Brave enough to take on the fearsome and much bigger Foreman in a fight he seemed destined to lose. Brave enough to hand Muhammad Ali his first loss and then almost fight to the death with him in the Philippines.
But that’s what Frazier was. An undersized warrior who didn’t know how to back down. A fighter to the core.
Understand that, and you understood Joe Frazier.
He kept getting up when Foreman knocked him down. He kept trying to fight Ali even though one eye was swollen shut and he couldn’t see out of the other.
And he kept fighting for his rightful place in history until his death Monday night at age 67.

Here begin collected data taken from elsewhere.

DFT results

Ag [No. 225], suspended (111)-oriented film, 0.95 nm in thickness,, 4 monolayers
functional: RPBE on rescaled r2SCAN geometries
remark: not checked against measurements
per-atom excess energy E_exc vs. bulk (0 K): 0.131 eV/atom
surface excess energy based on nominal area at 0 K: 0.55 J m⁻²

Pt [Fm-3m], free-standing 0.42 nm thick (110) film, 3 atomic layers
functional: RPBE on rescaled PBEsol geometries
remark: not checked against measurements
per-atom excess energy E_exc vs. bulk (0 K): 0.783 eV/atom
surface excess energy based on nominal area at 0 K: 1.67 J m⁻²

TiSi [No. 62], suspended (001)-oriented film, 0.5 nm in thickness,, 8 atomic planes, top and bottom Si/Ti-terminated and truncated 1.13 Å above the next Si/Ti plane
functional: r²SCAN
remark: not checked against measurements
per-atom excess energy E_exc vs. bulk (0 K): 0.714 eV/atom
surface excess energy based on nominal area at 0 K: 1.94 J m⁻²

TiN [Fm-3m], free-standing 2.33 nm thick (100) film, 11 atomic layers
functional: PBEsol on rescaled r2SCAN geometries
remark: not checked against measurements
per-atom excess energy E_exc vs. bulk (0 K): 0.074 eV/atom
surface excess energy based on nominal area at 0 K: 1.47 J m⁻²

Ta [Im-3m], free-standing 3.04 nm thick (110) film, 13 atomic layers
functional: PBEsol on rescaled r2SCAN geometries
remark: not checked against measurements
per-atom excess energy E_exc vs. bulk (0 K): 0.189 eV/atom
surface excess energy based on nominal area at 0 K: 2.59 J m⁻²

CoSi [No. 198], unsupported Ø 0.81 nm nanowire with [110] axial orientation, made, wire stoichiometry Co15Si15, 30 atoms in the 1D unit cell
functional: r²SCAN
remark: not checked against measurements; magnetic here, unlike the bulk, perhaps spuriously
per-atom excess energy E_exc vs. bulk (0 K): 0.795 eV/atom
surface excess energy based on nominal area at 0 K: 2.43 J m⁻²

Mo3Al [Pm-3n], free-standing 0.19 nm thick (100) film, 1 atomic layer, both faces Al/Mo-terminated
functional: r²SCAN
remark: not checked against measurements; magnetic here, unlike the bulk, perhaps spuriously
E − E_bulk per atom (0 K, μ of excess atoms set to that of metallic Al): 2.732 eV/atom
surface energy per nominal area at 0 K (excess atoms referenced to Al metal): 2.68 J m⁻²

Ru [P63/mmc], free-standing 1.22 nm diameter [0001] nanowire, 37 atoms per repeat
functional: PBEsol on rescaled r2SCAN geometries
remark: not checked against measurements
per-atom excess energy E_exc vs. bulk (0 K): 1.036 eV/atom
surface excess energy based on nominal area at 0 K: 3.79 J m⁻²

TiSi2 [No. 70], unsupported Ø 1 nm nanowire with [001] axial orientation, made, axes chosen so that a < b < c, 48-atom Ti16Si32 repeat unit
functional: r²SCAN
remark: not checked against measurements; partly reconstructed from the ideal cut; magnetic here, unlike the bulk, perhaps spuriously
per-atom excess energy E_exc vs. bulk (0 K): 0.665 eV/atom
surface excess energy based on nominal area at 0 K: 1.91 J m⁻²

Al [Fm-3m], free-standing 2.35 nm diameter [100] nanowire, 109 atoms per repeat
functional: RPBE on rescaled r2SCAN geometries
remark: not checked against measurements
per-atom excess energy E_exc vs. bulk (0 K): 0.165 eV/atom
surface excess energy based on nominal area at 0 K: 0.94 J m⁻²

TaN [No. 187], suspended (10-10)-oriented film, 1.27 nm in thickness,, asymmetric slab of 10 atomic layers, Ta-terminated top surface
functional: PBEsol on rescaled r2SCAN geometries
remark: not checked against measurements
per-atom excess energy E_exc vs. bulk (0 K): 0.317 eV/atom
surface excess energy based on nominal area at 0 K: 3.03 J m⁻²

NbP [No. 109], suspended (100)-oriented film, 0.5 nm in thickness,, 3 monolayers
functional: PBEsol on rescaled r2SCAN geometries
remark: not checked against measurements
per-atom excess energy E_exc vs. bulk (0 K): 1.155 eV/atom
surface excess energy based on nominal area at 0 K: 2.94 J m⁻²

Al3Sc [No. 221], suspended (111)-oriented film, 3.07 nm in thickness,, 13 monolayers
functional: PBEsol on rescaled r2SCAN geometries
remark: not checked against measurements
per-atom excess energy E_exc vs. bulk (0 K): 0.096 eV/atom
surface excess energy based on nominal area at 0 K: 1.39 J m⁻²

MoP [No. 187], suspended (0001)-oriented film, 4.93 nm in thickness,, 31 atomic layers, symmetric Mo termination
functional: r²SCAN
remark: not checked against measurements
E − E_bulk per atom (0 K, μ of excess atoms set to that of metallic Mo): 0.122 eV/atom
surface energy per nominal area at 0 K (excess atoms referenced to Mo metal): 3.33 J m⁻²

WC [No. 187], suspended (0001)-oriented film, 1.85 nm in thickness,, 13 atomic layers, symmetric W termination
functional: RPBE on rescaled r2SCAN geometries
remark: not checked against measurements
E − E_bulk per atom (0 K, μ of excess atoms set to that of metallic W): 0.224 eV/atom
surface energy per nominal area at 0 K (excess atoms referenced to W metal): 3.12 J m⁻²

TaP [I41md], free-standing 0.78 nm diameter [100] nanowire, 10 atoms per repeat, as Ta5P5
functional: RPBE on rescaled r2SCAN geometries
remark: not checked against measurements
per-atom excess energy E_exc vs. bulk (0 K): 0.942 eV/atom
surface excess energy based on nominal area at 0 K: 1.83 J m⁻²

NiSi2 [Fm-3m], free-standing 2.87 nm thick (100) film, 21 atomic layers, both faces Si-terminated
functional: RPBE on rescaled r2SCAN geometries
remark: not checked against measurements
per-atom excess energy E_exc vs. bulk (0 K, extra atoms vs. diamond Si): 0.078 eV/atom
E_excess/A_nominal at 0 K (surplus atoms vs. diamond Si): 1.33 J m⁻²

Os [No. 194], suspended (0001)-oriented film, 0.86 nm in thickness,, 4 monolayers
functional: r²SCAN
remark: not checked against measurements
per-atom excess energy E_exc vs. bulk (0 K): 0.653 eV/atom
surface excess energy based on nominal area at 0 K: 3.22 J m⁻²

WSi2 [No. 139], unsupported Ø 0.57 nm nanowire with [100] axial orientation, made, wire stoichiometry W2Si4, 6 atoms in the 1D unit cell
functional: RPBE on rescaled r2SCAN geometries
remark: not checked against measurements; partly reconstructed from the ideal cut
per-atom excess energy E_exc vs. bulk (0 K): 1.355 eV/atom
surface excess energy based on nominal area at 0 K: 2.24 J m⁻²

IrSi [No. 62], unsupported Ø 0.59 nm nanowire with [001] axial orientation, made, wire stoichiometry Ir6Si6, 12 atoms in the 1D unit cell
functional: r²SCAN
remark: not checked against measurements; partly reconstructed from the ideal cut; magnetic here, unlike the bulk, perhaps spuriously
per-atom excess energy E_exc vs. bulk (0 K): 1.500 eV/atom
surface excess energy based on nominal area at 0 K: 2.49 J m⁻²

NiAl [No. 221], suspended (111)-oriented film, 0.74 nm in thickness,, 9 atomic layers, symmetric Al termination
functional: RPBE on rescaled r2SCAN geometries
remark: not checked against measurements
E − E_bulk per atom (0 K, μ of excess atoms set to that of metallic Al): 0.284 eV/atom
surface energy per nominal area at 0 K (excess atoms referenced to Al metal): 1.39 J m⁻²

Au [No. 225], suspended (100)-oriented film, 0.41 nm in thickness,, 2 monolayers
functional: RPBE on rescaled r2SCAN geometries
remark: not checked against measurements
per-atom excess energy E_exc vs. bulk (0 K): 0.387 eV/atom
surface excess energy based on nominal area at 0 K: 0.70 J m⁻²

Rh [No. 225], suspended (111)-oriented film, 1.32 nm in thickness,, 6 monolayers
functional: RPBE on rescaled r2SCAN geometries
remark: not checked against measurements
per-atom excess energy E_exc vs. bulk (0 K): 0.239 eV/atom
surface excess energy based on nominal area at 0 K: 1.79 J m⁻²

IrAl [Pm-3m], free-standing 0.98 nm diameter [110] nanowire, 24 atoms per repeat, as Al12Ir12
functional: RPBE on rescaled r2SCAN geometries
remark: not checked against measurements
per-atom excess energy E_exc vs. bulk (0 K): 0.795 eV/atom
surface excess energy based on nominal area at 0 K: 2.28 J m⁻²

TaAs [No. 109], suspended (112)-oriented film, 0.67 nm in thickness,, asymmetric slab of 6 atomic layers, Ta-terminated top surface
functional: RPBE on rescaled r2SCAN geometries
remark: not checked against measurements
per-atom excess energy E_exc vs. bulk (0 K): 0.544 eV/atom
surface excess energy based on nominal area at 0 K: 1.66 J m⁻²

W [No. 229], unsupported Ø 1.65 nm nanowire with [111] axial orientation, made, 37-atom repeat unit
functional: r²SCAN
remark: not checked against measurements
per-atom excess energy E_exc vs. bulk (0 K): 0.892 eV/atom
surface excess energy based on nominal area at 0 K: 3.70 J m⁻²

CoSi2 [No. 225], suspended (111)-oriented film, 0.82 nm in thickness,, 8 atomic planes, both surfaces truncated at the Si plane 1.53 Å above the next Si plane
functional: r²SCAN
remark: not checked against measurements
per-atom excess energy E_exc vs. bulk (0 K, extra atoms vs. diamond Si): 0.386 eV/atom
E_excess/A_nominal at 0 K (surplus atoms vs. diamond Si): 2.03 J m⁻²

NiSi [No. 62], unsupported Ø 1.19 nm nanowire with [100] axial orientation, made, wire stoichiometry Ni24Si24, 48 atoms in the 1D unit cell
functional: r²SCAN
remark: not checked against measurements
per-atom excess energy E_exc vs. bulk (0 K): 0.476 eV/atom
surface excess energy based on nominal area at 0 K: 1.91 J m⁻²

Cu [No. 225], suspended (110)-oriented film, 1.39 nm in thickness,, 11 monolayers
functional: r²SCAN
remark: not checked against measurements
per-atom excess energy E_exc vs. bulk (0 K): 0.184 eV/atom
surface excess energy based on nominal area at 0 K: 1.79 J m⁻²

Mo [No. 229], suspended (111)-oriented film, 0.46 nm in thickness,, 5 monolayers
functional: r²SCAN
remark: not checked against measurements
per-atom excess energy E_exc vs. bulk (0 K): 1.366 eV/atom
surface excess energy based on nominal area at 0 K: 3.17 J m⁻²

RhAl [No. 221], suspended (111)-oriented film, 1.12 nm in thickness,, 13 atomic layers, symmetric Al termination
functional: PBEsol on rescaled r2SCAN geometries
remark: not checked against measurements
E − E_bulk per atom (0 K, μ of excess atoms set to that of metallic Al): 0.248 eV/atom
surface energy per nominal area at 0 K (excess atoms referenced to Al metal): 1.69 J m⁻²

ZrN [No. 225], unsupported Ø 0.43 nm nanowire with [110] axial orientation, made, wire stoichiometry Zr2N2, 4 atoms in the 1D unit cell
functional: RPBE on rescaled r2SCAN geometries
remark: not checked against measurements
per-atom excess energy E_exc vs. bulk (0 K): 1.418 eV/atom
surface excess energy based on nominal area at 0 K: 2.02 J m⁻²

First-principles data

r²SCAN run on Cu2GeSe2S [Imm2] finished: formation energy = -0.3 eV per atom
r²SCAN run on intermetallic Hf2Pd3Zn(0 0 1) [P4mm] finished: surface energy = 1.9 J/m²
perturbation theory (r2SCAN) run on HgZn3Se4 [Pmn21], temperature: 600, bands: hse06, carriers: holes, doping: 19 finished: electronic permittivity, as AMSET was given it = 7.2
r²SCAN run on iron germanide (FeGe2) [I4/mcm] finished: density = 7.77 g/cm³, energy above competing phases = 130 meV/atom, cohesive energy = 4.05 eV/atom, states at Fermi level = 0.15 per eV per atom; vs experimental value: density 7.7 g/cm³ (tetragonal)
r2SCAN+rVV10 run on calcium lanthanum antimonide (CaLa2Sb2) [I4/mmm] finished: formation energy = -1.1 eV per atom
HSE06 run on aluminum molybdenum oxide (AlMoO3) [P2_1/m], temperature: 300 finished: share of the heat-carrying phonons' scattering that is by four-phonon collisions at 300 K by the Boltzmann equation in HSE06 = 3.1 %, free path beyond which half of the heat is carried at 300 K by the Boltzmann equation in HSE06 = 52.1 nm
r2SCANh run on KSbO3 [R-3] (remark: without LO-TO splitting) finished: highest zone-center phonon = 673 cm⁻¹
r²SCAN run on intermetallic Fe2Co2Al(01-18) [R-3m] finished: work function = 4.4 eV
r2SCAN+U run on Mn3Cr(PO4)4 [Pm] finished: formation energy = -2.3 eV per atom
HSE06 run on CuInTeS [Cc], temperature: 300 finished: lattice thermal conductivity along c at 300 K by the Boltzmann equation in HSE06 = 6.01 W/(m K)
r²SCAN run on intermetallic Ca3Zn8Al3 [Immm] finished: formation energy = -0.3 eV per atom
r2SCAN+rVV10 run on barium aluminum arsenide (Ba3AlAs3) [Cmce] finished: magnetic moment = 0.0 μB per atom
r²SCAN run on copper germanide (Cu2Ge) [Pnma] finished: density = 8.36 g/cm³, energy above competing phases = 117 meV/atom, cohesive energy = 3.77 eV/atom, states at Fermi level = 0.29 per eV per atom
r²SCAN run on potassium beryllium oxide (K2BeO2) [P2_1/c] finished: electrons' distance to the next band at their edge = 2.26 eV, holes' least distance to the next band, among the states near their edge = 0.00 eV, hole mass in the lightest direction = 2.14 mₑ, distance from the holes' edge to the other spin's = 0.00 eV, holes' distance to the next band at their edge = 0.01 eV
r2SCAN+rVV10 run on titanium tin oxide (TiSn2O6) [P4_2/mnm] finished: shear modulus = 104 GPa, Young's modulus = 270 GPa
HSE06 run on ZrTe5 [Cmcm] finished: computed band gap = 0.0 eV; vs experimental value: band gap 0.04 eV (255 K, ARPES)
r²SCAN run on magnesium cobalt boride (Mg2Co5B4) [Pbam] finished: bulk modulus = 209 GPa
r²SCAN run on rhenium aluminum germanide (ReAlGe) [P4/nmm] finished: density = 11.04 g/cm³, energy above competing phases = 32 meV/atom, cohesive energy = 5.23 eV/atom
MPB, on r2SCAN with the gap of HSE06 run on indium gallium nitride (InGa2N3) [Cmc2_1] finished: least pitch of two waveguides at 1550 nm = 1786 nm
r2SCAN+DMFT at 600 K with no U on the anions run on strontium vanadium oxide (SrV3O7) [Pmmn] finished: photon energy at which an insulator's absorption reaches 5 per μm by DMFT = 2.0 eV, solar absorptance of a 200 nm film by DMFT = 37.8 %, absorption coefficient at 633 nm by DMFT = 4.8 per μm, reflectance at 633 nm by DMFT = 14 %, gap of the paramagnet in DMFT's optics = 1.4 eV
r²SCAN run on intermetallic Sc6Ru5Ag [Immm] finished: shear modulus = 57 GPa, Young's modulus = 151 GPa
r²SCAN run on Cu2HgGeTe4 [I-4] finished: transmittance of daylight through a film 200 nm thick = 0.00 %, plasmonic quality −ε1/ε2 at 555 nm = 0.00, reflectance at 555 nm = 39 %, contrast of the reflectance between polarisations at 555 nm = 1 points
AMSET without the carriers' screening of phonons (r2SCAN's bands fitted to HSE06's, with spin-orbit coupling) run on Cu2CdSiTe2S2 [C2] finished: mobility of holes at 600 K by AMSET = 49 cm²/(V s), peak power factor with holes at 600 K by AMSET = 16.8 μW/(cm K²), Seebeck coefficient with 10¹⁹ holes per cm³ at 600 K by AMSET = 331 μV/K, peak figure of merit with holes at 600 K for an assumed lattice = 0.49, mobility of holes at 600 K by AMSET along the second-best axis = 41 cm²/(V s), rate at which polar phonons scatter holes in the pure crystal at 600 K = 61.6 per ps
r²SCAN run on Zn4O3Se [I-42m] finished: formation energy = -1.3 eV per atom
Boltzmann equation in the hybrid HSE06 run on scandium gallium telluride (Sc2GaTe) [Cmcm] (remark: without scattering by electrons; metallic, and in good metals electrons carry most of the heat; the lattice part leaves out scattering by electrons, so may be too high) finished: ratio of the best direction's lattice thermal conductivity to the worst's at 300 K by the Boltzmann equation in HSE06 = 3.31, lattice thermal conductivity in its worst direction at 300 K by the Boltzmann equation in HSE06 = 2.97 W/(m K), mean lattice thermal conductivity at 300 K by the Boltzmann equation in HSE06 = 7.30 W/(m K)
r2SCAN+U run on cubic pyrochlore Y2Ge2O7 finished: electronic permittivity = 4.08, lowest optical vibration at Γ = 84 cm⁻¹, highest vibration at Γ, with the longitudinal shift = 753 cm⁻¹, largest principal refractive index = 2.02, mean frequency of the polar vibrations = 235 cm⁻¹
TASK run on CuAl3Sb2Te2 [P-4m2] finished: computed excess of the least direct gap over the band gap in TASK = 0.03 eV
r²SCAN run on sodium niobium oxide (Na3Nb12O31) [Pm] finished: magnetic moment = 0.0 μB per atom
the RPA on the spins' coupling (on r2SCAN+U's orbitals) run on molybdenum fluoride (MoF3) [R-3c] finished: lead of parallel spins by the RPA = -28 meV per magnetic atom, coupling across one anion by the RPA = -4.6 meV
r2SCAN's bands fitted to HSE06's (with spin-orbit coupling) run on silver zinc gallium telluride (AgZn2GaTe4) [I-42m] finished: band gap of the bands used, in HSE06 with spin-orbit coupling = 1.63 eV
r2SCAN+rVV10 run on Ba4SnSb [I41/amd] finished: least plasma energy over polarisations = 1.83 eV, ratio of the second-greatest to the greatest of the three principal plasma energies = 1, share of sunlight that a flat surface absorbs = 68 %, transmittance of daylight through a film 200 nm thick = 0.00 %, plasmonic quality −ε1/ε2 at 555 nm = 0.00, reflectance at 555 nm = 34 %
Boltzmann equation in PET-OMAD, on a structure that the potential relaxed and DFT didn't run on Ag2BeSiTe4 [I-4], temperature: 300 finished: share of the lattice thermal conductivity that is tunnelling between modes at 300 K by the Boltzmann equation in a learned potential = 4.72 %, share of the heat-carrying phonons' scattering that is by four-phonon collisions at 300 K by the Boltzmann equation in a learned potential = 23.0 %, free path beyond which half of the heat is carried at 300 K by the Boltzmann equation in a learned potential = 41.2 nm, lattice thermal conductivity along a at 300 K by the Boltzmann equation in a learned potential = 1.85 W/(m K), lattice thermal conductivity along b at 300 K by the Boltzmann equation in a learned potential = 1.85 W/(m K), lattice thermal conductivity along c at 300 K by the Boltzmann equation in a learned potential = 1.66 W/(m K)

Simulation summary

1. orthorhombic Y2Rh2PbSi (Imma, No. 74): PET-OMat-S (machine-learned potential) V/N 21.3 Å³/atom
2. trigonal RbMoTeO6 (P312, No. 149): LDA mean density of states in a window of roughly ±0.2 eV centred on E_F 0.214 states/eV per atom
3. rhombohedral CsLi2Sb (R-3m, No. 166): r2SCAN CBM effective mass 0.27 mₑ
4. orthorhombic HfMoCN (Pmn21, No. 31): LDA (remark: doubtful: it includes the strain energy of another functional's geometry) ΔH_f -0.73 eV/atom
5. BaNi3Ag2 (P6/mmm), on the lattice of BaPt3Ag2: PBEsol (remark: without LO-TO splitting) highest-frequency Γ mode without LO–TO splitting 166 cm⁻¹
6. LaCaCu2Ga2 (P-3m1): r2SCAN+D3(BJ)+SOC V/N 21.0 Å³/atom
7. tetragonal Rb2SF4Br2 (I4/mmm, No. 139): r2SCAN (remark: doubtful) CBM effective mass 0.51 mₑ
8. hexagonal MoVB4 (P6/mmm, No. 191): HSEsol+SOC mean density of states in a window of roughly ±0.2 eV centred on E_F 0.298 states/eV per atom
9. PdPtH6 (R-3), -1.6% biaxial strain in the (10-10) plane: LDA calculated VBM–CBM gap 0.00 eV
10. tetragonal ordered Sn0.3Si0.7 (I-4m2, No. 119), +1.5% uniaxial strain parallel to [110]: GFN1-xTB (tight binding) V/N 25.1 Å³/atom
11. cubic PdAl2 (Fm-3m, No. 225), strained +4.5% in shear between [110] and [001]: r2SCAN wavenumber of the lowest-lying optical phonon at the Brillouin zone centre (negative if imaginary) 233.8 cm⁻¹
12. monoclinic TlSbF6 (C2/m, No. 12), biaxially strained by +0.5% in the (001) plane: HSE06 calculated VBM–CBM gap 5.37 eV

“His pride and dignity made him fight to the end,” Don King said. “Joe never forgave Muhammad Ali for what he did to him, but Joe Frazier proved that he wasn’t only a great fighter but a great man.”
I spent some time talking to Frazier earlier this year as he reminisced about his career and his life. The 40th anniversary of the Fight of the Century was looming, and Frazier was more than happy to talk about a memorable night long past.
No one in Madison Square Garden that night, it seemed, wanted him to beat Muhammad Ali.
But the fans that night saw Frazier do what no man had done before – beat the great Ali.
“I can’t go nowhere where it’s not mentioned,” Frazier said. “That was the greatest thing that ever happened in my life.”
Ali found a way to beat him in their final two fights, including a fight so epic that boxing people simply shake their heads when asked what happened at the Thrilla in Manila.
Ali put out a statement saying he would always remember Frazier with respect and admiration, something Frazier surely would have scoffed at.
“All he wanted to do was beat up Muhammad Ali one more time,” Foreman said. “Maybe someday in heaven he’ll have a chance to do it.”